After a series of investigations conducted by the Carabinieri Command for the Protection and Heritage TPC and the Public Prosecutor’s Office in Rome, the work entitled “The Oracle of Delphi” painted by Neapolitan artist Camillo Miola in 1880, has finally been returned to the city of Naples. Investigations have traced the oil on canvas that was stored in the halls of the Getty Museum in Los Angeles, one of the few buildings that escaped the flames that devastated California in the serious incidents of recent days.
Traces of the rediscovered painting had been lost for several decades, but it was documented in the catalog of property of the Province of Naples compiled in 1912. “The Oracle of Delphi” had been illegally brought to the United States during the post-World War II period. Later, having entered the American antiquities market circuit in 1972, it had landed in the collections of the Getty Museum in LA. Miola’s painting falls within the aesthetic of European Romanticism of the second half of the 19th century. The subjects favored by the artist, a follower of Morellism–i.e., the art of Domenico Morelli, a Neapolitan painter and politician who lived and worked in the second half of the 19th century-were inspired by anecdotes from ancient history and particularly from Greek and Roman culture.
“The stolen work of art is like the fugitive,” said Rome Deputy Prosecutor Giovanni Conzo, ”only unlike the fugitive, who talks, phones and moves, the work is cold and therefore it is even more difficult to search for it abroad. This operation, carried out with the Carabinieri Heritage Protection Command and the Ministry, has made it possible to recover to our city these important works and return them to the community because the work of art must be enjoyed by the whole community.”
In the course of this recovery operation, another important work was also found. It is the painting titled “Portrait of Vittorio Emanuele III,” by Achille Talarico, an oil on canvas dated 1902 and commissioned by the Province of Naples and whose traces had been lost for several years.
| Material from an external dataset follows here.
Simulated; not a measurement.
{"formula": "TaWIr6", "space_group": "P4/mmm", "property": "relaxed structure and formation energy", "method": {"name": "r²SCAN", "program": "dft", "known_error": "On alloys and other crystals with few anions or none in our tests, it missed measured formation enthalpies by 0.05 eV per atom and volumes by 1.5% on average. Its competing phases and elements may have used any of our builds. Put on one zero, their energies agreed within 0.13 meV per atom in nine of ten, but about one magnetic run in fifty ended in another state."}, "notes": ["A learned potential took the relaxation's first steps, and DFT finished it. No distortion of lower symmetry was looked for, except any that an order of spins or orbitals brings, so the crystal may be unstable against one.", "The values with spin–orbit coupling rest on a further run, with no atom moved. All the others leave it out.", "The hull is built from a list of measured and predicted phases of these elements, in the same method. Most of those were relaxed by a learned potential and then loosely by DFT, which in a few left the potential's cell as it was.", "In our tests the cohesive energies of 22 transition metals missed by 0.4 eV per atom on average, and a compound carries its elements' errors in proportion.", "The states at the Fermi level are averaged over about 0.1 eV.", "A label such as Ir1 counts that element's sites, in the structure's order.", "The formation energy is relative to bcc Ta, bcc W and fcc Ir."], "values": {"formation_energy_eV_per_atom": -0.53, "energy_above_hull_meV_per_atom": 31, "cohesive_energy_eV_per_atom": 7.86, "band_gap_eV": 0.0, "states_at_fermi_level_per_eV_per_atom": 0.38, "unenhanced_sommerfeld_coefficient_mJ_per_K2_per_mol_of_atoms": 0.9, "density_g_per_cm3": 21.5, "volume_Å3_per_atom": 14.66, "magnetic_order": "none", "formation_energy_with_spin_orbit_eV_per_atom": -0.526, "band_gap_with_spin_orbit_eV": 0.0, "states_at_fermi_level_with_spin_orbit_per_eV_per_atom": 0.37, "dimensions_of_bonding": 3, "is_polar": false, "nearest_neighbours_Å": {"Ir–Ir": 2.71, "W–Ir": 2.73, "Ta–Ir": 2.75}, "neighbours": {"Ta": "12 Ir (4 at 2.75 and 8 at 2.77 Å) [cuboctahedron]", "W": "12 Ir (8 at 2.73 and 4 at 2.75 Å) [cuboctahedron]", "Ir1": "8 Ir at 2.75 Å, 2 Ta at 2.75 Å and 2 W at 2.75 Å [cuboctahedron]", "Ir2": "8 Ir (2 at 2.71, 4 at 2.75 and 2 at 2.79 Å), 2 W at 2.73 Å and 2 Ta at 2.77 Å [cuboctahedron]"}, "shortest_distances_of_other_pairs_Å": {"Ta–Ta": 3.88, "W–W": 3.88, "Ta–W": 3.89}, "lowest_mixture_of_other_formulas": [{"formula": "TaIr3", "space_group": "Pm-3m", "share_of_atoms": 0.5, "formation_energy_eV_per_atom": -0.751, "structure_is_from": "the Materials Project"}, {"formula": "WIr3", "space_group": "P6_3/mmc", "share_of_atoms": 0.5, "formation_energy_eV_per_atom": -0.367, "structure_is_from": "the Materials Project"}], "energy_above_that_mixture_meV_per_atom": 29}, "structure": {"cell": {"a": 5.495, "c": 3.883}, "sites": [["Ta", "1a", 0, 0, 0], ["W", "1c", 0.5, 0.5, 0], ["Ir", "2f", 0, 0.5, 0], ["Ir", "4k", 0.2536, 0.2536, 0.5]], "relaxed_in": "r²SCAN", "before_relaxation": {"source": "a calculated one from the Alexandria database", "space_group": "P4/mmm", "cell": {"a": 5.537, "c": 3.904}, "sites": [["Ta", "1a", 0, 0, 0], ["W", "1c", 0.5, 0.5, 0], ["Ir", "2f", 0, 0.5, 0], ["Ir", "4k", 0.2534, 0.2534, 0.5]]}}, "notes_on_the_results": {"notes": ["The crystal lies 31 meV per atom above another structure of this formula, one from OQMD in space group P-6m2. That structure has a formation energy of −0.561 eV per atom and 14.6 Å³ per atom, and is listed with 8 atoms in its primitive cell. On its own mesh of k-points, that structure's gap is zero in r²SCAN.", "No lower state came from starting with parallel spins."]}, "run_times": {"relaxation_and_ground_state": ["The learned potential PET-MAD, first guess at the structure, which DFT may not use (8 atoms): 13 s on 4 vCPUs (AMD EPYC).", "r²SCAN single point, 5 runs (8 atoms): from 8 s (300 k-points, spin-polarised, light settings) to 13 s (300 k-points, light settings) on 4 vCPUs, summing to 51 s.", "r²SCAN relaxation (8 atoms, 300 k-points, 5 steps): 14 s on 4 vCPUs (Intel Xeon).", "r²SCAN single point with band energies (8 atoms, 350 k-points, bands at 194 k-points): 24 s on 4 vCPUs (Intel Xeon).", "r²SCAN single point with density of states (8 atoms, 250 k-points, 2,000-point k-mesh for the density of states): 24 s on 4 vCPUs (Intel Xeon).", "r²SCAN+SOC single point with density of states (8 atoms, 250 k-points, 2,000-point k-mesh for the density of states): 50 s on 16 vCPUs (Intel Xeon).", "Together these used 22 vCPU-minutes."]}}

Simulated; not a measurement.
{"formula": "Ba3Bi2TeO9", "space_group": "P-3c1", "property": "an insulator's optical gap, which is its quasiparticle gap less the exciton's binding", "method": {"name": "G₀W₀ with the Bethe–Salpeter equation, starting from the crystal as relaxed in r²SCAN", "program": "dft", "as_run": ["Optical gap by G₀W₀ and the Bethe–Salpeter equation, in the DFT code, from r²SCAN's states on its structure from r²SCAN. Spin–orbit coupling, phonons and the ions' screening are left out."], "by_quantity": ["optical gap: G₀W₀ and the Bethe–Salpeter equation, for the lowest exciton, which may be dark or indirect; estimated for the indirect exciton, with the direct one at 3.50 eV"], "in_general": "The lowest singlet exciton's binding energy is taken off G₀W₀'s gap from r²SCAN, which copper can make 1 eV too low. Spin–orbit coupling, phonons and the ions' screening are left out. The result missed 45 measured optical gaps above 3 eV by 0.4 eV on average, against HSE06's 0.8. It was 0.3 eV too high in d⁰ and f⁰ oxides under 5 eV, probably partly because our basis is incomplete, and averaged 0.3 too low above 5 eV. The DFT code calculates the quasiparticle levels and solves the equation. Our own scripts extrapolate both in k-points and basis, subtract the binding from the gap, and use the Wannier–Mott formula for an exciton that is too wide.", "caveats": ["No parameter was fitted to measurement, but r²SCAN is G₀W₀'s usual start here because it came nearest to measured gaps in tests, which may have included this crystal."]}, "notes": ["Optical gap by G₀W₀ and the Bethe–Salpeter equation, in the DFT code, from r²SCAN's states on its structure from r²SCAN. Spin–orbit coupling, phonons and the ions' screening are left out."], "values": {"optical_gap_by_G₀W₀_and_the_Bethe–Salpeter_equation_in_eV": "3.35 (estimated for the indirect exciton, with the direct one at 3.50 eV)", "energy_of_the_lowest_direct_exciton_by_G₀W₀_and_the_Bethe–Salpeter_equation_in_eV": 3.5, "excess_of_the_least_direct_gap_over_the_band_gap_by_G₀W₀_before_the_exciton_in_eV": 0.15, "binding_energy_of_the_exciton_that_the_optical_gap_counts_in_eV": 0.25, "band_gap_by_G₀W₀_before_the_exciton_in_eV": 3.6, "is_found_to_have_a_dark_or_weak_lowest_exciton_with_no_bright_line_within_0.4_eV_(counted_as_no_if_its_brightness_isn't_calculated)": false}, "structure": {"cell": {"a": 6.212, "c": 14.819}, "sites": [["Ba", "2a", 0, 0, 0.25], ["Ba", "4d", "1/3", "2/3", 0.081], ["Bi", "4d", "1/3", "2/3", 0.3324], ["Te", "2b", 0, 0, 0], ["O", "6f", 0.4459, 0, 0.25], ["O", "12g", 0.0759, 0.2857, 0.9248]], "relaxed_in": "r²SCAN", "starting_structure": "a measured one from the Crystallography Open Database"}, "notes_on_the_results": {"notes": ["Band gap by G₀W₀: 3.60 eV, indirect, from a point near k = (0.01, 0.25, 0.11) to Γ. At their nearest, the two edges' k-points lie 0.30 Å⁻¹ apart. The least direct gap is 3.75 eV, at Γ. Here k is in the reciprocal axes of the conventional cell.", "On r²SCAN's bands, all moved by one shift, the equation binds the lowest singlet exciton by 0.26 eV below the least direct gap, with an electronic permittivity of 4.61 in the random-phase approximation, after numerical corrections to the 0.29 and 0.25 eV that meshes of 32 and 72 k-points give. G₀W₀'s own levels, by a run on a coarse mesh, hardly change that.", "The lowest singlet is dark, with an oscillator strength under 0.0001 per nm³. It sets the optical gap all the same, since it can still absorb a little, by itself or with a phonon. The first bright line lies about 36 meV above it.", "Optical gap: 3.35 eV, with a numerical error of about 0.10 eV. That is an estimate of the indirect exciton's energy. Only the direct exciton is calculated, which lies at 3.50 eV, and the indirect one is taken to be bound as strongly. Light makes an indirect exciton only with a phonon, so absorption begins weakly.", "Spin–orbit coupling narrows r²SCAN's gap by 0.84 eV, which isn't included."], "on_the_method": {"caveats": ["Optical gap: 3.35 eV, with a numerical error of about 0.10 eV. That is an estimate of the indirect exciton's energy."], "uncertainty_of_the_calculation": {"optical gap": "0.1 eV"}}}, "run_times": {"this_calculation": ["G₀W₀@r²SCAN quasiparticle energies with their ground state (30 atoms, 4 k-points, 1,255 bands, 100 eV screening cutoff): 30 s on 4 vCPUs (Intel Xeon).", "G₀W₀@r²SCAN quasiparticle energies with their ground state, 3 runs (30 atoms): from 16 s (9 k-points, 1,255 bands, 100 eV screening cutoff) to 87 s (4 k-points, 2,529 bands, 165 eV screening cutoff) on 16 vCPUs, summing to 2.2 min.", "G₀W₀@r²SCAN quasiparticle energies with their ground state (30 atoms, 4 k-points, 4,860 bands, 260 eV screening cutoff): 2.3 min on 60 vCPUs (AMD EPYC).", "r²SCAN single point with band energies, 2 runs (30 atoms, 36 k-points, bands at 2 k-points): 11 to 15 s each on 4 vCPUs (Intel Xeon).", "r²SCAN single point with band energies, 2 runs (30 atoms, 72 k-points): 10 s (bands at 7 k-points) and 21 s (bands at 53 k-points) on 16 vCPUs.", "r²SCAN DFPT permittivity and Born charges with their ground state (30 atoms, 75 k-points, 144-point k-mesh for the field's response in a reduced basis): 5.5 min on 16 vCPUs (AMD EPYC).", "BSE@r²SCAN singlet and triplet excitons with their ground state and RPA screening, 5 runs (30 atoms): from 37 s (9 k-points, 24 valence and 7 conduction bands, 398 empty bands in the screening, 50 eV screening cutoff) to 10 min (72 k-points, 24 valence and 7 conduction bands, 398 empty bands in the screening, 50 eV screening cutoff) on 16 vCPUs, summing to 20 min.", "BSE@G₀W₀@r²SCAN singlet exciton with its quasiparticle energies and ground state (30 atoms, 32 k-points, 24 valence and 7 conduction bands, 1,125 empty bands in the screening, 100 eV screening cutoff): 52 min on 16 vCPUs (Intel Xeon).", "r²SCAN+SOC single point with band energies (30 atoms, 36 k-points, with a search for the band edges over many further k-points): 32 s on 16 vCPUs (AMD EPYC).", "Together these used 24 vCPU-hours."]}}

This painting has also been located and seized and may be returned to the community.

“The return of these two paintings belonging to the Metropolitan City’s collection,” stressed the head of the Department for the Protection of the Cultural Heritage of the Ministry of Culture, Luigi La Rocca, ”complements the heritage of the institution, which consists of about 400 works, a heritage that we hope can be enhanced and made usable.